No one sees companies abandoning workflow tools, however, in favor of tagging alone. For one thing, most current tagging tools are not available commercially—though there is interest. Chris Fralic, vice president of business development at Del.icio.us, says that a number of companies had contacted the company before it was purchased by Yahoo, looking for a corporate version of its tagging tools.
Yahoo offers Del.icio.us and Flickr and has some beta offerings in the works, and Del.icio.us has inspired other things that might help CIOs. For instance, Jonathan Feinberg, an advisory software engineer at IBM, saw Del.icio.us and decided he wanted a version for the host of bookmarks he has on IBM’s intranet, so he built a program he calls Dogear.
It functioned so well that IBM’s CIO Bob Greenberg designated Dogear as part of the company’s Technology Adoption Program, which IBM uses to help it leverage good ideas from research. Dogear was opened for use across IBM in November, and a mere 1,235 of IBM’s 329,000 employees have logged in to the tool more than once.
But Feinberg and his manager, David Millen, an IBM Research scientist, have already refined Dogear, giving it privacy designations (for instance, for those bookmarks people want to keep to themselves). And they’ve added Really Simple Syndication to let people know when content has been "dogeared." What the company doesn’t know is how many users you need to make Dogear worthwhile. That will become clearer in 2006, says Millen, as several IBM customers are expected to try Dogear.
No matter the company’s size, there will be management issues. Yahoo’s Fake says the tendency within a company is to think that social software is driven by users and thus self-managing, but this is often not the case. "Somebody needs to take responsibility for [the systems], and that’s something companies don’t understand," Fake says. "They need a community manager."

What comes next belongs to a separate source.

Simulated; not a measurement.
{"material": "amorphous SiO₂/largely crystalline HfO₂ with an oxide layer of 50% Lu and 50% Tl", "family": "dipole layers between amorphous silica and largely crystalline hafnia", "design": {"dopant": "Tl", "codopant": "Lu", "share": 50}, "added_cations_1e14_per_cm2": {"Lu": 3.63, "Tl": 3.63}, "method": "Learned potentials made this structure. NEP89 quenched the two films, and PET-MAD relaxed them, and then, with every mass set to 25 u, melted the middle of the stack at 5000 K, held it at 3200 K for 4.5 ps, cooled it to 1400 K in 9 ps and then to 100 K, and relaxed it. r²SCAN at 500 eV (PAW, Γ point, dipole correction) then relaxed it for up to 12 steps, towards 0.12 eV/Å. Atoms tagged 0 stayed where the potentials put them, and those tagged 2 moved as one body. The undoped stacks' and crystalline oxides' values were calculated beforehand in the DFT code, with the same PAW files. A threshold shift is the vacuum step of a blank, which is the same stack with a layer of HfO₂, less this stack's.", "check_against_measurements": "This method missed its check: for six elements, differences between mean shifts were 0.32 V off, where 0.25 was allowed and predicting no change gives 0.44. That supports a large change's direction, and not its size. The other quantities are unchecked. No measured shift was compared for Lu. No measured shift was compared for Tl.", "limits": "There is no silicon channel, gate metal or fixed charge, and the layer was put at the interface by hand. The potentials have no explicit long-range electrostatics. PET-MAD's energies favour large dipoles more than r²SCAN's do, so it probably exaggerates differences between layers. The slab's free faces can set its gap. The melt's height is fixed by an assumed volume for each oxide, which the added thickness mostly repeats.", "note": "This is one small glass. Its step scatters from glass to glass by 0.6 to 1.2 V, depending on the layer, so only the mean of many is a prediction. A state's shares are as the DFT code divides it among the atoms, and another division would give other shares.", "zero_of_the_shifts": "The blank only adds HfO₂ to HfO₂, which should shift nothing, yet its vacuum step lies 0.26 ± 0.05 V from that of the stack with no layer, for an unknown cause. So the zero of these shifts is unsure by about that much, and those from the blank were mostly more negative than the measured ones.", "threshold_shift_of_all_cells_V": {"mean": -0.734, "standard_error": 0.084, "cells": 125, "mean_from_the_stack_with_no_layer": -0.454}, "r2SCAN": {"vacuum_step_hafnia_less_silica_eV": -0.799, "slab_gap_eV": 3.806, "highest_filled_state_shares": {"Si": 0.01, "O": 0.57, "Hf": 0.02, "Tl": 0.37, "Lu": 0.03}, "lowest_empty_state_shares": {"Si": 0.01, "O": 0.45, "Hf": 0.2, "Tl": 0.3, "Lu": 0.05}, "threshold_shift_V": -1.176, "largest_force_left_eV_per_angstrom": 0.039, "dopants": {"Lu": {"effective_coordination_number": 4.88, "oxygen_bond_angstrom": 2.2, "share_of_its_oxygens_on_Si": 0.5, "share_of_its_oxygens_on_Hf": 0.56}, "Tl": {"effective_coordination_number": 5.2, "oxygen_bond_angstrom": 2.749, "share_of_its_oxygens_on_Si": 0.48, "share_of_its_oxygens_on_Hf": 0.57}}, "Si_O_Si_bridges": 43, "oxygens_on_one_Si": 10, "O_O_bonds": 0}, "structure_from_the_learned_potentials": {"cell_angstrom": [10.5, 10.5, 29.0], "elements": "Si Si O O O Si O Si Si O O Si O O Si O O O O O O Si O O Si Si Si Si O O O Si O O O O Si O Si O O O O O Si O O O Si O O Si O Si O O Si O O O Si O Si O O O O O Si O Si O O O O Hf O Hf O Hf O O Hf O Hf Hf O O Hf O O O Hf O Hf O Hf O O O Hf O Hf O Hf Hf O Hf O O O O O O O O O O O O Hf O O O O Hf Hf O O Hf O O O Hf Hf Hf O Hf O O Hf O O O Tl O Lu Tl Lu O O O Tl Lu O O O Lu O Tl", "tags": "0110110001000111101101101011110110011101111111001001001110100000110001002121111122221222211212122111112211122121112121212212121212222122211122111111111111111111", "positions_angstrom": [[5.265, 9.789, 6.186], [7.534, 5.78, 9.241], [9.863, 0.749, 14.319], [4.364, 3.748, 6.591], [8.594, 5.232, 10.36], [8.369, 1.835, 10.98], [2.082, 4.79, 7.241], [4.171, 7.804, 8.199], [0.012, 1.104, 6.913], [2.337, 8.832, 11.536], [4.382, 6.175, 7.918], [0.307, 8.926, 5.921], [2.952, 1.602, 7.396], [0.537, 8.848, 14.282], [8.705, 9.402, 10.911], [5.982, 6.367, 15.19], [6.955, 6.512, 12.677], [5.263, 8.869, 7.563], [9.62, 2.802, 10.697], [9.658, 9.482, 12.204], [6.665, 4.502, 8.711], [3.383, 7.647, 11.278], [1.809, 2.941, 9.115], [0.81, 10.486, 6.024], [0.098, 10.171, 13.37], [8.231, 9.89, 6.158], [1.802, 4.971, 12.27], [6.374, 7.501, 11.532], [2.842, 3.727, 12.138], [1.349, 0.392, 12.575], [0.596, 0.721, 8.411], [6.257, 5.529, 13.811], [8.565, 0.378, 10.276], [3.448, 6.298, 5.55], [4.139, 8.991, 5.26], [7.202, 8.946, 11.519], [2.606, 10.449, 11.596], [7.024, 2.454, 10.37], [2.056, 1.378, 8.729], [2.658, 6.298, 11.773], [9.201, 8.342, 9.781], [2.393, 4.089, 16.533], [6.58, 6.834, 10.062], [7.288, 4.358, 14.261], [9.944, 4.327, 10.26], [4.042, 0.161, 12.229], [1.498, 8.148, 5.13], [10.365, 4.466, 8.718], [1.196, 8.184, 15.641], [6.758, 9.815, 5.499], [2.825, 8.132, 7.341], [5.96, 3.363, 9.607], [8.307, 6.558, 8.01], [2.994, 7.885, 5.733], [3.847, 7.872, 9.742], [2.579, 0.599, 10.06], [4.455, 3.794, 12.206], [8.932, 0.849, 6.55], [0.611, 4.905, 11.166], [9.318, 9.075, 5.232], [3.603, 5.219, 6.811], [0.397, 2.699, 6.802], [4.455, 2.186, 7.197], [5.073, 0.924, 6.36], [4.985, 4.064, 10.68], [8.001, 1.613, 12.519], [5.297, 2.321, 8.596], [10.45, 8.149, 7.34], [1.056, 3.74, 7.911], [4.854, 7.794, 11.991], [9.045, 8.014, 8.169], [8.076, 9.159, 7.591], [2.186, 5.783, 23.81], [2.143, 1.931, 19.968], [9.181, 5.783, 23.807], [9.245, 8.608, 18.236], [7.126, 2.206, 18.579], [3.959, 6.362, 19.713], [0.139, 7.852, 16.87], [7.568, 0.537, 19.671], [9.175, 2.974, 23.866], [2.18, 0.532, 23.816], [0.432, 1.824, 23.444], [0.436, 0.571, 21.861], [9.17, 3.332, 18.489], [9.188, 9.662, 22.347], [9.186, 0.534, 23.818], [0.432, 3.297, 22.058], [3.934, 7.073, 23.442], [3.915, 4.888, 18.404], [1.985, 6.76, 15.467], [5.683, 8.223, 23.87], [7.429, 6.204, 19.682], [5.679, 0.532, 23.803], [2.324, 8.849, 18.25], [7.441, 0.566, 21.86], [2.184, 4.41, 22.339], [9.216, 4.629, 20.2], [0.459, 9.911, 18.281], [2.078, 4.665, 20.191], [7.627, 5.397, 16.271], [5.699, 10.401, 20.183], [9.179, 4.408, 22.341], [7.419, 5.819, 21.86], [0.417, 5.956, 19.803], [3.834, 0.715, 19.759], [2.23, 9.887, 20.19], [5.676, 4.412, 22.343], [2.186, 2.975, 23.867], [7.788, 7.13, 17.665], [2.184, 8.225, 23.868], [6.563, 0.956, 14.737], [9.209, 1.852, 19.902], [7.551, 4.741, 18.27], [7.438, 8.543, 22.058], [7.849, 9.976, 17.981], [5.679, 5.781, 23.821], [9.201, 9.813, 20.191], [3.921, 0.564, 21.855], [0.309, 4.862, 18.114], [5.684, 9.654, 22.339], [5.676, 2.973, 23.867], [1.988, 7.248, 19.632], [3.934, 8.539, 22.05], [3.729, 7.338, 17.818], [3.928, 1.823, 23.436], [2.224, 3.469, 18.524], [3.93, 3.287, 22.042], [5.771, 4.666, 20.197], [7.433, 7.072, 23.444], [0.436, 8.543, 22.048], [0.438, 5.82, 21.855], [7.426, 3.293, 22.048], [0.45, 0.8, 19.74], [0.436, 7.076, 23.438], [2.185, 9.661, 22.341], [3.938, 5.816, 21.858], [5.69, 3.613, 18.45], [0.476, 2.303, 18.164], [1.092, 4.922, 13.696], [7.429, 1.826, 23.438], [9.188, 8.223, 23.87], [5.644, 4.243, 16.572], [5.166, 2.546, 12.856], [1.344, 1.192, 15.913], [3.784, 10.136, 18.138], [0.593, 5.112, 15.784], [4.482, 2.011, 15.462], [5.985, 0.677, 12.763], [5.739, 7.23, 19.78], [4.828, 5.054, 13.198], [2.225, 9.267, 16.229], [5.801, 9.036, 16.718], [3.891, 5.725, 16.371], [8.85, 3.466, 16.404], [4.117, 2.346, 18.522], [9.301, 7.218, 19.737], [8.202, 2.211, 14.618], [9.222, 6.024, 15.376], [9.636, 6.682, 13.014]]}, "structure_after_r2SCAN": {"cell_angstrom": [10.5, 10.5, 29.0], "elements": "Si Si O O O Si O Si Si O O Si O O Si O O O O O O Si O O Si Si Si Si O O O Si O O O O Si O Si O O O O O Si O O O Si O O Si O Si O O Si O O O Si O Si O O O O O Si O Si O O O O Hf O Hf O Hf O O Hf O Hf Hf O O Hf O O O Hf O Hf O Hf O O O Hf O Hf O Hf Hf O Hf O O O O O O O O O O O O Hf O O O O Hf Hf O O Hf O O O Hf Hf Hf O Hf O O Hf O O O Tl O Lu Tl Lu O O O Tl Lu O O O Lu O Tl", "tags": "0110110001000111101101101011110110011101111111001001001110100000110001002121111122221222211212122111112211122121112121212212121212222122211122111111111111111111", "positions_angstrom": [[5.265, 9.789, 6.186], [7.56, 5.768, 9.239], [10.087, 0.874, 14.235], [4.364, 3.748, 6.591], [8.64, 5.242, 10.359], [8.474, 1.854, 10.944], [2.082, 4.79, 7.241], [4.171, 7.804, 8.199], [0.012, 1.104, 6.913], [2.5, 8.882, 11.602], [4.382, 6.175, 7.918], [0.307, 8.926, 5.921], [2.952, 1.602, 7.396], [0.794, 8.976, 14.198], [8.848, 9.452, 10.889], [6.402, 6.579, 15.034], [7.19, 6.561, 12.526], [5.263, 8.869, 7.563], [9.718, 2.845, 10.736], [9.828, 9.582, 12.163], [6.665, 4.502, 8.711], [3.521, 7.691, 11.294], [1.808, 2.937, 9.114], [0.81, 10.486, 6.024], [0.306, 10.28, 13.299], [8.231, 9.89, 6.158], [1.964, 4.989, 12.202], [6.516, 7.568, 11.465], [3.041, 3.776, 12.189], [1.54, 0.513, 12.505], [0.596, 0.721, 8.411], [6.587, 5.618, 13.72], [8.721, 0.414, 10.231], [3.448, 6.298, 5.55], [4.139, 8.991, 5.26], [7.344, 9.008, 11.486], [2.786, 10.501, 11.557], [7.141, 2.418, 10.269], [2.056, 1.378, 8.729], [2.815, 6.321, 11.742], [9.281, 8.358, 9.766], [2.895, 4.332, 16.369], [6.628, 6.883, 9.999], [7.7, 4.521, 14.134], [10.014, 4.363, 10.273], [4.245, 0.233, 12.124], [1.498, 8.148, 5.13], [10.365, 4.466, 8.718], [1.615, 8.352, 15.489], [6.758, 9.815, 5.499], [2.825, 8.132, 7.341], [6.023, 3.331, 9.602], [8.307, 6.558, 8.01], [2.994, 7.885, 5.733], [3.903, 7.918, 9.741], [2.659, 0.584, 10.006], [4.653, 3.829, 12.281], [8.932, 0.849, 6.55], [0.772, 4.906, 11.09], [9.318, 9.075, 5.232], [3.603, 5.219, 6.811], [0.397, 2.699, 6.802], [4.455, 2.186, 7.197], [5.073, 0.924, 6.36], [5.146, 4.049, 10.74], [8.111, 1.653, 12.487], [5.297, 2.321, 8.596], [10.45, 8.149, 7.34], [1.056, 3.74, 7.911], [5.007, 7.834, 11.973], [9.045, 8.014, 8.169], [8.076, 9.159, 7.591], [2.752, 6.19, 23.622], [2.699, 2.277, 19.786], [9.747, 6.19, 23.619], [9.775, 8.97, 18.08], [7.687, 2.571, 18.428], [4.486, 6.711, 19.515], [0.675, 8.092, 16.825], [8.118, 0.9, 19.486], [9.74, 3.38, 23.678], [2.746, 0.939, 23.628], [0.998, 2.231, 23.256], [1.002, 0.978, 21.672], [9.708, 3.683, 18.365], [9.754, 10.069, 22.159], [9.752, 0.941, 23.63], [0.998, 3.704, 21.87], [4.499, 7.479, 23.254], [4.446, 5.216, 18.219], [2.36, 6.917, 15.274], [6.249, 8.629, 23.681], [7.948, 6.588, 19.506], [6.245, 0.939, 23.615], [2.852, 9.173, 18.005], [8.007, 0.972, 21.672], [2.75, 4.817, 22.151], [9.774, 5.001, 20.026], [0.995, 10.272, 18.053], [2.641, 5.056, 20.016], [8.101, 5.725, 16.131], [6.252, 10.751, 19.991], [9.745, 4.815, 22.152], [7.985, 6.226, 21.672], [0.964, 6.345, 19.622], [4.383, 1.026, 19.554], [2.775, 10.242, 19.983], [6.242, 4.819, 22.155], [2.752, 3.382, 23.679], [8.293, 7.484, 17.499], [2.749, 8.632, 23.68], [6.898, 1.111, 14.81], [9.764, 2.206, 19.749], [8.085, 5.094, 18.113], [8.004, 8.95, 21.869], [8.395, 10.349, 17.794], [6.245, 6.187, 23.633], [9.764, 10.181, 19.996], [4.487, 0.97, 21.667], [0.868, 5.17, 17.984], [6.25, 10.061, 22.151], [6.242, 3.38, 23.679], [2.534, 7.623, 19.446], [4.5, 8.946, 21.862], [4.228, 7.648, 17.587], [4.494, 2.23, 23.248], [2.76, 3.808, 18.385], [4.496, 3.694, 21.854], [6.315, 5.073, 20.02], [7.999, 7.479, 23.256], [1.002, 8.95, 21.859], [1.004, 6.227, 21.667], [7.992, 3.7, 21.86], [1.004, 1.145, 19.543], [1.002, 7.483, 23.25], [2.751, 10.068, 22.153], [4.504, 6.223, 21.67], [6.235, 3.964, 18.306], [1.011, 2.633, 17.998], [1.228, 4.963, 13.609], [7.995, 2.233, 23.25], [9.754, 8.63, 23.682], [6.165, 4.494, 16.424], [5.338, 2.576, 12.942], [1.662, 1.419, 15.715], [4.286, 10.494, 17.884], [0.959, 5.221, 15.687], [4.8, 2.184, 15.613], [6.159, 0.709, 12.883], [6.255, 7.608, 19.567], [5.111, 5.099, 13.244], [2.682, 9.467, 15.959], [6.366, 9.303, 16.538], [4.334, 5.995, 16.167], [9.408, 3.814, 16.249], [4.691, 2.682, 18.397], [9.835, 7.581, 19.57], [8.508, 2.385, 14.562], [9.68, 6.362, 15.248], [9.926, 6.835, 12.888]]}, "run_times": ["melt and quench of 2 cells with the learned potential PET-MAD, 64 runs (160 atoms): 1,968 to 5,215 s each on 4 vCPUs (AMD EPYC, Intel Xeon).", "r²SCAN relaxation, 125 runs (160 atoms): 128 to 1,288 s each on 16 vCPUs (AMD EPYC, Intel Xeon).", "HSE06 single point, 4 runs (160 atoms): 514 to 918 s each on 16 vCPUs (AMD EPYC, Intel Xeon)."]}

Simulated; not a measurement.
{"formula": "MgZnTe2", "space_group": "Pmn2_1", "property": "Raman spectrum", "method": {"name": "harmonic modes at Γ, from force constants by displacements in r²SCAN+rVV10, and Born charges and Raman tensors by perturbation theory in r²SCAN, with Placzek's formula for a powder's areas at 532 nm and 300 K, off resonance", "program": "The DFT code, with our own scripts for the modes, their symmetries and their areas", "known_error": "In our tests on 40 insulators, half of 110 measured Raman lines were met within 1.4%, and nine in ten within 7%; the line of largest area was the one that is measured strongest in 8 of 10 crystals (whose spectra we took from memory), and no efficiency was set against a measured one."}, "notes": ["Strongest means of largest area. Widths aren't calculated, and a narrow line may stand taller.", "Only a few kinds of bond are examined in naming a mode's motion, so it may also stretch others.", "Stability away from Γ wasn't calculated.", "The values leave out spin–orbit coupling.", "The remaining notes are on the crystal's structure and ground state.", "The gap in r²SCAN+rVV10 is typically 20 to 30% too narrow, by our tests.", "With spin–orbit coupling a gap in r²SCAN+rVV10 is usually too narrow, so it needn't be nearer the real one than the gap without."], "caution": "Some of these results are doubtful; see the notes after them.", "structure": {"cell": {"a": 4.396, "b": 7.728, "c": 7.226}, "sites": [["Mg", "2a", 0, 0.086, 0], ["Zn", "2a", 0, 0.4233, 0.4981], ["Te", "2a", 0, 0.0997, 0.617], ["Te", "2a", 0, 0.4262, 0.1305]], "relaxed_in": "r²SCAN+rVV10", "starting_structure": "a calculated one from the Alexandria database"}, "values": {"lines_allowed_by_symmetry": 21, "strongest_line_cm-1": 62, "strongest_line_percent_of_area": 28, "strongest_line_efficiency_1e-9_per_cm_per_sr": 46, "total_efficiency_1e-9_per_cm_per_sr": 170, "lines": [{"frequency_cm-1": 39, "symmetry": "A2", "area_percent_of_strongest": null, "kinetic_energy_and_motion": "Te 77%"}, {"frequency_cm-1": 39, "symmetry": "B1", "area_percent_of_strongest": null, "kinetic_energy_and_motion": "Te 74%, Zn 17%"}, {"frequency_cm-1": 40, "symmetry": "A1", "area_percent_of_strongest": null, "kinetic_energy_and_motion": "Te 73%, Zn 19%"}, {"frequency_cm-1": 53, "symmetry": "A2", "area_percent_of_strongest": 52, "kinetic_energy_and_motion": "Te 63%, Zn 31%"}, {"frequency_cm-1": 62, "symmetry": "A1", "area_percent_of_strongest": 100, "kinetic_energy_and_motion": "Te 71%, Zn 20%"}, {"frequency_cm-1": 74, "symmetry": "B2", "area_percent_of_strongest": 29, "kinetic_energy_and_motion": "Te 65%, Zn 25%"}, {"frequency_cm-1": 114, "symmetry": "A1", "area_percent_of_strongest": 26, "kinetic_energy_and_motion": "Te 87%"}, {"frequency_cm-1": 124, "symmetry": "B2", "area_percent_of_strongest": "<1", "kinetic_energy_and_motion": "Te 91%"}, {"frequency_cm-1": 133, "symmetry": "B2", "area_percent_of_strongest": 1, "kinetic_energy_and_motion": "Te 96%"}, {"frequency_cm-1": 160, "symmetry": "A2", "area_percent_of_strongest": "<1", "kinetic_energy_and_motion": "Zn 57%, Te 43%; stretches Zn–Te"}, {"frequency_cm-1": 166, "symmetry": "B2", "area_percent_of_strongest": 9, "kinetic_energy_and_motion": "Zn 77%, Te 23%; stretches Zn–Te"}, {"frequency_cm-1": 167, "symmetry": "B1", "area_percent_of_strongest": 19, "kinetic_energy_and_motion": "Zn 64%, Te 36%; stretches Zn–Te"}, {"frequency_cm-1": 170, "symmetry": "A1", "area_percent_of_strongest": 29, "kinetic_energy_and_motion": "Zn 66%, Te 34%; stretches Zn–Te"}, {"frequency_cm-1": 173, "symmetry": "B2", "area_percent_of_strongest": 5, "kinetic_energy_and_motion": "Zn 67%, Te 33%; stretches Zn–Te"}, {"frequency_cm-1": 174, "symmetry": "A1", "area_percent_of_strongest": 14, "kinetic_energy_and_motion": "Zn 64%, Te 36%; stretches Zn–Te"}, {"frequency_cm-1": 246, "symmetry": "A1", "area_percent_of_strongest": 41, "kinetic_energy_and_motion": "Mg 84%, Te 16%; stretches Mg–Te"}, {"frequency_cm-1": 249, "symmetry": "A2", "area_percent_of_strongest": "<1", "kinetic_energy_and_motion": "Mg 83%, Te 16%; stretches Mg–Te"}, {"frequency_cm-1": 252, "symmetry": "B1", "area_percent_of_strongest": 8, "kinetic_energy_and_motion": "Mg 84%, Te 16%; stretches Mg–Te"}, {"frequency_cm-1": 253, "symmetry": "B2", "area_percent_of_strongest": 6, "kinetic_energy_and_motion": "Mg 86%; stretches Mg–Te"}, {"frequency_cm-1": 266, "symmetry": "A1", "area_percent_of_strongest": 15, "kinetic_energy_and_motion": "Mg 91%; stretches Mg–Te"}, {"frequency_cm-1": 274, "symmetry": "B2", "area_percent_of_strongest": 3, "kinetic_energy_and_motion": "Mg 95%; stretches Mg–Te"}], "optical_modes_by_where_symmetry_allows_them": {"Raman": "4A2", "Raman and infrared": "7A1 + 3B1 + 7B2"}, "mean_electronic_permittivity": 6.21}, "ground_state": {"method": "r²SCAN+rVV10", "program": "dft", "energy_above_hull_meV_per_atom": 21, "magnetic_order": "none"}, "notes_on_the_results": {"notes": ["Its lines under 50 cm⁻¹ aren't counted among the strongest, in the shares or in the efficiencies. They lie close to the laser's own line, and their areas go nearly as the inverse square of an unsure frequency. As calculated, and in percent of the strongest line above 50 cm⁻¹, those areas are 19 at 39, 4 at 39 and 14 at 40 cm⁻¹.", "In the vibration at 62 cm⁻¹, with the largest move of an atom taken as 0.1 Å, the first-order changes of length include 0.00 to +0.02 Å for Mg–Te (2.76 to 2.79 Å long, and changing most at 2.79).", "For the three strongest lines above 50 cm⁻¹, the sites with at least 15% of the kinetic energy are: Te1 (43%), Te2 (29%) and Zn (20%) in the A1 line at 62 cm⁻¹; Te2 (36%), Zn (31%) and Te1 (27%) in the A2 line at 53 cm⁻¹; Mg (84%) in the A1 line at 246 cm⁻¹. An element's sites are numbered in the structure's order.", "With a least direct gap of only 2.29 eV in r²SCAN+rVV10, the Raman strengths are rough, and in our test a gap of 1.2 eV gave ZnO the wrong strongest line. They grow fast as a gap narrows, so any error in the gap shows in them, and a laser of 2.33 eV that is near the real gap, or above it, gives other strengths, by resonance.", "Polar modes are given at their transverse frequencies, with only the Raman area that is scattered within about 15 cm⁻¹ of those. Their longitudinal and oblique waves scatter at other frequencies, up to 294 cm⁻¹, and are left out of the lines, the total and the shares.", "The remaining notes are on the crystal's structure and ground state.", "Another structure of this formula, one from Alexandria in space group I-42d, lies 5 meV per atom below the crystal."]}, "run_times": {"this_property": ["r²SCAN+rVV10 finite-difference Γ-point phonons with their ground state (8 atoms, 60 k-points): 44 s on 16 vCPUs (AMD EPYC).", "r²SCAN DFPT permittivity and Born charges with their ground state (8 atoms, 60 k-points, 200-point k-mesh for the density and further k-points of its own for the field's response): 43 s on 16 vCPUs (AMD EPYC).", "r²SCAN DFPT Raman tensors and χ⁽²⁾ with their ground state (8 atoms, 72 k-points, 420-point k-mesh for the density and further k-points of its own for the field's response): 15 min on 16 vCPUs (Intel Xeon).", "Together these used 4.3 vCPU-hours."]}}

Fake says all sorts of companies will find that tagging helps them define their actual culture. She talks about the value of the "cool lamp" test—if you type "cool lamp" into Google, the first thing that comes up is a lava lamp, which to her is decidedly uncool. But in a group she’s involved with on the tag-driven site Yahoo MyWeb, typing in "cool lamp" generated results that she thought were very cool indeed. Similar technology could prove very valuable in corporations, for instance, where people in research and others in sales might have very different opinions about, say, what kinds of "product details" are interesting, with one group concerned more about material lists and manufacturing constraints and the other interested in profit margins and sales incentives. Companies could also test product concepts by letting users tag them and see what terms they use.